Hardcoded subtitles (burned-in captions) are text baked permanently into video frames — they cannot be turned off, copied, or edited without OCR extraction. AI-powered OCR can read this text frame-by-frame, reconstruct timing, and output an editable SRT file. This guide covers all major scenarios: Chinese short dramas, Japanese anime, variety shows, and old movies — with step-by-step instructions for extracting, editing, and translating hardcoded subtitles locally on your Mac.
What are hardcoded subtitles, and how are they different from soft subtitles?
Subtitles come in two fundamentally different forms, and the distinction matters for extraction.
Soft subtitles (also called external or toggleable subtitles) are separate text files — SRT, ASS, or VTT — that a video player overlays during playback. You can turn them on or off, switch languages, and edit the text file directly. YouTube subtitle tracks, Netflix language options, and downloaded .srt files are all soft subtitles.
Hardcoded subtitles (also called burned-in, embedded, or open captions) are part of the video image itself. During video editing, the text was rendered directly onto each frame. There is no separate text layer — the subtitle pixels are indistinguishable from the rest of the image to a video player.
The key consequence: you cannot extract hardcoded subtitles by simply opening the video file and looking for a text track. The only way to recover the text is to "read" it from the image using OCR (Optical Character Recognition).
How to tell which type you have:
- If your video player has a subtitle toggle button and the text disappears when you turn it off → soft subtitles
- If the text stays visible regardless of player settings → hardcoded
- If you open the video in VLC → Subtitle menu → and no tracks are listed → hardcoded
- If you run
ffprobe -i video.mp4and see no subtitle stream → hardcoded
Why would you need to extract hardcoded subtitles?
There are four primary reasons people extract burned-in subtitles from video:
1. Translation to another language
This is the most common use case. You have a video with Chinese hardcoded subtitles (common on Douyin, Bilibili, WeChat Channels) and want to translate them to English, Japanese, or another language. You cannot translate what you cannot edit — so extraction comes first.

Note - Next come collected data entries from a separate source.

Ga 8.731 9.104 11.101
Ga 5.578 9.916 11.056
Ga 8.236 0.656 11.19
Ga 5.077 1.529 11.207
Ga 2.078 2.198 11.164
Ga 10.443 2.914 11.152
Ga 0.304 8.227 11.249
Ga 2.508 10.592 11.194
Ga 9.492 6.007 11.292
Ga -0.545 11.263 11.301
H 8.257 0.594 12.727
O 6.54 7.385 12.836
O 7.297 3.352 12.894
O 4.792 4.822 12.905
O 1.113 4.995 12.852
O 3.849 7.505 12.907
O 9.034 8.961 12.943
O 5.286 9.988 12.885
O 4.634 2.044 13.025
O 1.821 2.395 13.012
O 10.402 2.982 13.112
O -0.283 10.685 13.108
O 2.537 10.82 13.092
O 8.988 6.13 13.167
O 0.194 7.839 13.184
Al 8.096 7.666 13.654
Al 5.61 3.375 13.761
Al 0.555 3.529 13.78
Al 5.261 8.378 13.805
Al 8.736 2.911 13.889
Al 4.007 6.06 13.933
Al 0.826 6.358 13.927
Al 4.127 10.882 13.97
Al 10.545 9.176 14.067
Al 1.116 11.123 14.275
Al 2.996 2.37 14.368
O 8.664 1.342 14.761
O -0.3 5.255 14.849
O 2.405 6.209 14.779
Al 9.335 5.751 14.928
O 6.949 8.618 14.863
O 5.564 0.466 14.987
O 4.135 3.68 14.996
O 4.234 9.414 14.998
O 0.439 0.781 15.149
O 5.063 6.858 15.078
O 9.647 7.639 15.125
O 3.107 0.737 15.19
O 6.641 2.986 15.248
O 8.963 4.028 15.19
O 0.726 9.631 15.239
O 9.445 10.247 15.224
Al 10.167 0.502 15.349
O 1.437 3.122 15.322
Al 7.037 1.178 15.584
O 7.514 5.945 15.673
Al 7.963 9.635 15.938
Al 6.488 7.32 16.132
Al 7.463 4.224 16.308
Al 4.518 0.85 16.488
Al 2.408 6.495 16.523
Al 0.681 1.979 16.586
Al -0.168 5.073 16.638
O 7.261 11.09 16.552
Al 4.356 3.985 16.729
Al 4.066 9.158 16.687
O 10.365 1.435 16.82
O 2.58 8.219 16.868
Al 0.983 9.13 16.895
O 9.719 5.839 16.961
O 0.746 6.482 16.965
Al 9.625 7.627 17.034
O 7.969 8.28 17.091
O 6.165 1.436 17.203
O 3.844 2.381 17.272
O 5.935 4.528 17.396
O 3.251 5.238 17.424
O 5.33 8.058 17.361
O 10.778 8.92 17.441
O -0.004 3.544 17.476
O 3.995 10.766 17.458
O 8.529 3.816 17.774
Al 9.614 2.469 17.997
Al 7.178 0.375 18.071
O 1.53 1.387 18.081
O 1.575 9.877 18.471
O 8.53 1.201 18.731
Al 9.079 5.367 18.692
Al 3.33 2.336 18.963
O 9.715 7.241 18.999
Al 5.092 7.69 19.081
Al 10.287 9.313 19.13
Al 1.553 -0.001 19.201
Al 5.916 4.645 19.234
O 5.931 10.811 19.248
O 2.15 3.687 19.306
O 8.697 10.139 19.327
O -0.609 11.031 19.312
Al 0.334 3.486 19.373
O 10.745 4.98 19.395
Al 2.947 5.327 19.372
O 4.668 6.024 19.432
O 3.769 8.836 19.41
Al 4.112 10.681 19.358
O 10.597 2.207 19.489
O 1.71 6.656 19.47
O 3.408 0.623 19.579
Al 1.965 8.463 19.644
Al 9.884 0.517 19.671
O 4.824 3.272 19.667
O 7.569 5.224 19.698
Al -0.168 6.675 19.799
O 6.535 8.106 19.923
Al 7.139 9.701 19.861
O 0.142 8.506 20.065
O 1.603 -0.268 21.131
O 6.768 2.103 21.317
O 0.564 3.651 21.29
O 3.073 5.127 21.282
O 4.001 10.653 21.298
O 9.342 0.636 21.398
O 3.413 2.297 21.537
O 5.845 4.775 21.478
O 10.807 6.316 21.536
O 2.071 8.677 21.453
Al 5.266 2.938 21.566
O 9.006 3.865 21.565
O 7.273 9.772 21.624
Al 3.177 0.476 21.694
Al 7.644 5.141 21.658
O 8.059 6.935 21.712
O 4.858 7.659 21.706
O 10.05 9.271 21.715
Al 0.505 9.604 21.78
Al 8.377 2.145 21.901
Al 2.253 3.654 21.89
Al 10.643 4.525 21.948
Al 4.513 5.9 21.943
Al 6.667 8.08 21.89
Al 3.699 9.033 21.988
Al 8.795 10.49 22.15
Al 9.668 7.531 22.15
H 6.277 -0.198 22.871
H 0.015 1.287 22.854
H 1.346 6.706 22.878
N 3.11 0.527 23.647
N 5.284 2.874 23.623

2. Creating a searchable transcript
Researchers, journalists, and archivists often need text versions of video content for indexing, searching, and citing. Hardcoded subtitles contain the information but are trapped in pixel form.
3. Re-styling or repositioning subtitles
The burned-in subtitles may be poorly positioned (covering important visuals), too small to read on mobile, or styled in a way that clashes with your use case. Extracting the text lets you re-render it with your preferred font, size, color, and position.
4. Accessibility and compliance
Platforms like YouTube require subtitle files (not burned-in text) for their auto-translate feature and accessibility tools. Extracting hardcoded subtitles to SRT format makes the content accessible to screen readers, auto-translation, and hearing-impaired viewers who use customized caption settings.
How does OCR subtitle extraction actually work?
OCR subtitle extraction is a four-stage pipeline: frame sampling, text detection, character recognition, and deduplication with timestamp assignment. Understanding these stages helps you troubleshoot accuracy issues.
Stage 1: Frame sampling
A video at 30fps contains 1,800 frames per minute. Most subtitles stay on screen for 2-5 seconds, meaning only a fraction of frames contain new text. Smart OCR tools sample frames at intervals (e.g., every 0.5 seconds) and detect when the subtitle text changes, rather than processing every single frame.
This is why processing speed varies — a 10-minute video with 60 subtitle lines requires recognizing ~120 frames (entry + exit detection), not 18,000.
Stage 2: Text region detection
The OCR engine identifies where text appears in each frame. Subtitles are typically in the bottom 20-30% of the screen, but variety shows and anime may place text anywhere — top, middle, or in speech bubbles. Advanced detection models locate text regardless of position.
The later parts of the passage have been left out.